Why words matter - and who would we be without them?
While almost all animals have unique ways of communicating, the development of complex, language-based communication sets humans apart. It allows us to express ourselves through speech and the written word. With inventions ranging from paper to computers and smartphones, the capacity and reach of human communication continues to grow. And yet it is as fraught with potential for misunderstanding and harm, as it is for positivity and change.
Most of us take this incredible human ability for granted. Children are naturally wired to pick up multiple languages almost effortlessly. And as adults we often don't spend enough time thinking about the importance of language. But who would we be as a species and as individuals without words?
A recent Nautilus article explored what happens when we cannot access our language skills. It turns out that as children, while our brain is still developing, removing language can dramatically affect its growth as a whole. But as adults, if we lose our ability to communicate due to say illness, trauma or aging, the rest of our cognitive functions remain remarkably in tact because of the foundation of language. According to MIT researcher Anna Ivanova, it seems that "our language is but a scaffold for our minds: indispensable during construction but not necessary for the building to remain in place."
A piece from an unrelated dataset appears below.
| Compound | Symmetry | Theory | Result |
|---|---|---|---|
| SmPt2Ge2 | P4/nmm | DFT (r2SCAN) | n(Sm 5d) per atom summed over filled states 2.2; occupied Sm 5d band centre relative to EF -2.77 eV; n(Pt 5d) per atom summed over filled states 9.0; occupied Pt 5d band centre relative to EF -4.09 eV; n(Ge 4s) per atom summed over filled states 1.4; occupied Ge 4s band centre relative to EF -9.53 eV |
| C7H4Ag3O5P | P21/c | hybrid DFT (HSE06) | calculated minimum direct energy gap 3.17 eV; calculated energy gap including spin-orbit interaction 3.11 eV |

While this is reassuring, language still affects our capacity to interact with the world and can have a lasting impact on those around us. So it might serve us well to look more closely at how we use this precious resource. We can learn a lot about ourselves if we observe the words we use. Too often, we are not intentional enough and just let them spill out. So much unnecessary confusion or pain can come from ill-considered words. Pausing and bringing awareness to what we say allows us to articulate ourselves clearly, thoughtfully and assertively. In so doing, we have the potential to transform our relationships for the better. This is particularly true with our children because our speech becomes their template for speaking with others.
But language is not just an external phenomenon. Most of us have a near constant running conversation in our own heads. In fact, it seems almost impossible to think without words. As with outer communication, this inner dialogue has the power to be constructive or destructive. Words matter and how we talk to ourselves can profoundly shape our personalities and our degree of contentment. A harsh inner voice can lead to feelings of low self-esteem, depression or anger. Conversely, a gentler, nurturing and grateful inner conversation style can be a form of self-soothing and personal encouragement.
It is also helpful to work on quietening this inner dialogue altogether and to give our brains a rest from language. We can try instead to just witness and absorb the world in silence, minimizing the urge to speak or always label what we see with words. We can also prioritize the words we consume through various other means like television, videos, podcasts, books, articles, emails, texts and marketing messages. We can't bury our heads in the sand to avoid all negative messaging or hide from the difficult realities of the world. But we can be selective about the words we expose ourselves to.
Given the power of language to shape our minds and our relationships, being deliberate about how we speak, how we listen and what we read becomes foundational to our overall wellbeing. Perhaps we can all bring a little more thoughtful attention to language and make better choices about how we both use and consume it.